A scribe approached and said to him,
“Teacher, I will follow you wherever you go.”
Jesus answered him,
“Foxes have dens and birds of the sky have nests,
but the Son of Man has nowhere to rest his head.”
Another of his disciples said to him,
“Lord, let me go first and bury my father.”
But Jesus answered him, “Follow me,
and let the dead bury their dead.”
There are times when Jesus goes out of his way to meet the crowds. On one occasion we are told he was filled with compassion because he saw them as sheep without a shepherd. But today, he gives orders to cross the lake apparently to avoid the crowds pressing in on him.

The crowds represent two kinds of people: those in real need of teaching and healing and those who are simply driven by a kind of curiosity for the unusual. Jesus is not particularly interested in the second kind; they represent a false interest in Jesus. For them he is just a sensation, a wonder-worker, ‘Jesus Christ Superstar’.

Similarly, when a scribe approaches Jesus and says, “Teacher, wherever you go I will come after you.” It seems like a generous offer but Jesus reminds the man of just what that may entail. “Foxes have lairs, birds in the sky their nests, but the Son of Man has nowhere to lay his head.”

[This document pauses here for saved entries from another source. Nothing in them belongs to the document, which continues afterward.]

{"formula": "GeBi2Te4", "case": "atomically thin sheet", "xc": "WC", "CBM depth below vacuum [eV]": 4.2}
{"formula": "PtCuAl4", "sg": "P4/mmm, #123", "xc": "MACE-MPA-0 (machine-learned potential)", "polycrystalline shear modulus in the Voigt-Reuss-Hill approximation [GPa]": 40.63, "E_VRH [GPa]": 108.0, "C11 [GPa]": 183.9, "C12 [GPa]": 38.23, "C13 [GPa]": 79.75, "C33 [GPa]": 199.0}
{"formula": "Ga2NP", "sg": "P3m1", "xc": "DFT-PBE", "cell volume per atom [Å3/atom]": 16}
{"formula": "Ge2SiN4", "sg": "Imma", "xc": "DFT-PBEsol", "effective mass of electrons [m_e]": 0.39}
{"formula": "Sb2Te3", "sg": "R-3m, #166", "measured": "highest zone-centre phonon 165 cm⁻¹ (rhombohedral, Raman spectroscopy)", "xc": "PBE+D3(BJ)", "remark": "without LO-TO splitting", "maximum zone-center phonon frequency (no LO-TO splitting) [cm⁻¹]": 168}
{"formula": "HfTi6N7", "sg": "C2/m, #12", "case": "uniaxial [001] strain of -0.8%", "xc": "DFT (r2SCAN)", "maximum first-shell bond length around nitrogen [angstrom]": 2.205, "average transverse strain [%]": 0.204}
{"formula": "Cs2PdF6", "sg": "Fm-3m, #225", "measured": "a = 9.01 Å (cubic)", "xc": "DFT (r2SCAN)", "cell parameter a [angstrom]": 8.985, "density [g/cm³]": 4.452, "average nearest-neighbor distance ⟨dNN⟩ [angstrom]": 2.207, "d_min(Pd–first shell) [angstrom]": 1.925, "maximum first-shell bond length around palladium [angstrom]": 1.925}
{"formula": "ReMoSe4", "sg": "P-3m1, #164", "xc": "LDA (VWN)", "computed band gap [eV]": 0.0}
{"formula": "Ti4Nb3Al9", "sg": "P4/mmm, #123", "xc": "DFT (LDA)", "electronic density of states near the Fermi level (within about 0.4 eV) [states/eV per atom]": 0.639}
{"formula": "IrAg", "sg": "Cmmm, #65", "xc": "SevenNet-l3i5 (machine-learned potential)", "lowest zone-center optical phonon frequency (negative if imaginary) [cm⁻¹]": -31.01}
{"formula": "GdGa2AlO6", "sg": "Cm", "xc": "DFT-PBE", "formation energy from the elements [eV per atom]": -2.4}
{"formula": "W3MoSe6Te2", "sg": "P3m1, #156", "xc": "GLLB-SC", "hole effective mass (harmonic mean over directions) [m_e]": 1.007}
{"formula": "GeSiN2O", "sg": "P21, #4", "case": "under biaxial strain of +1.5% in the (100) plane", "xc": "DFT-PBE", "cell volume per atom [Å3/atom]": 13}
{"formula": "LaYV2O8", "sg": "I-4m2, #119", "xc": "DFT-PBEsol", "computed band gap [eV]": 2.9}
{"formula": "NiMn", "sg": "Amm2, #38", "case": "at p = 15 GPa", "measured": "NiMn (P4/mmm) at ambient pressure: volume 11.89 Å³/atom (diffraction)", "xc": "DFT-PBEsol", "cell volume per atom [Å3/atom]": 10}
{"formula": "HfSnS3Se", "case": "sheet", "xc": "DFT-PBEsol", "electronic density of states near the Fermi level (within about 0.2 eV) [states/eV per atom]": 0.138}
{"formula": "Sn6N", "sg": "P-31c", "xc": "rev-vdW-DF2", "remark": "doubtful", "electronic density of states near the Fermi level (within about 0.4 eV) [states/eV per atom]": 0.552}
{"formula": "Si3C2Ge", "sg": "P3m1", "xc": "revTPSS", "remark": "doubtful", "electronic density of states near the Fermi level (within about 0.4 eV) [states/eV per atom]": 0.146}
{"formula": "RuTaO4", "sg": "Cmmm, #65", "xc": "PET-OMat-S (machine-learned potential)", "lowest zone-center optical phonon frequency (negative if imaginary) [cm⁻¹]": 33.30}
{"formula": "sarcopside-type Ni3P2O8", "case": "uniaxial [010] strain of +2%", "xc": "DFT-PBEsol", "maximum first-shell bond length around nickel [angstrom]": 2.154, "average transverse strain [%]": -0.558}
{"formula": "zinc-blende AlP", "measured": "bulk modulus 95 GPa", "xc": "AM05", "bulk modulus B [GPa]": 84}
{"formula": "TiNi", "sg": "P-6m2, #187", "case": "at p = 7.5 GPa", "measured": "TiNi (P21/m) at ambient pressure: volume 13.73 Å³/atom (diffraction)", "xc": "WC", "cell volume per atom [Å3/atom]": 13}
{"formula": "TlPbI3", "sg": "Pm-3m, #221", "case": "at p = 2 GPa", "measured": "TlPbI3 (Cmcm) at ambient pressure: band gap 2.25 eV (single crystal)", "xc": "GW (G0W0@PBE)", "computed lowest direct band-gap energy E_dir [eV]": 1.712}
{"formula": "FeCo2Pd", "sg": "P2/m, #10", "xc": "SevenNet-l3i5 (machine-learned potential)", "bulk modulus B [GPa]": 198}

To follow Jesus means, like him, to be ready to have nothing of one’s own. As Jesus said earlier in the Sermon on the Mount, we cannot at the same time serve two masters. To be with Jesus is to accept a situation where we may have nothing in the way of material possessions. Our security will be elsewhere.

We do not know whether the scribe took up the challenge or not. It does not really matter. Jesus’ words are recorded mainly for us to hear them. What do I think when I hear them? Have I made the choice between having Jesus and having things? Or do I think I can have both? Do I want to have both?

Another person, described as being already a disciple, asks for permission to go and bury his father first before following Jesus. It seems a fairly reasonable request and Jesus’ reply sounds rather harsh. “Follow me, and let the dead bury their dead.” Both the Jewish and Hellenistic world regarded this as a filial obligation of the highest importance. (I knew a man who asked to delay his becoming a Catholic until he could give his father a Buddhist burial; in the event he never did become a Christian.)

There are two ways we can understand this reply. In one case, the man is asking to postpone his following of Jesus until his father dies and he can bury him. But to follow Jesus is to enter a new family with a new set of obligations. It is not that the man should not honour his father but, in the meantime, there are other things of much greater importance that need to be done. In the new family, of which his father is just one member, there are more pressing obligations. It is another way of Jesus letting us know that our following of him has to be unconditional. We cannot say, “I will follow you if…” or “I will follow you when I am ready…” When he calls we have, like the first disciples, be ready to drop our nets, our boats and even our family members.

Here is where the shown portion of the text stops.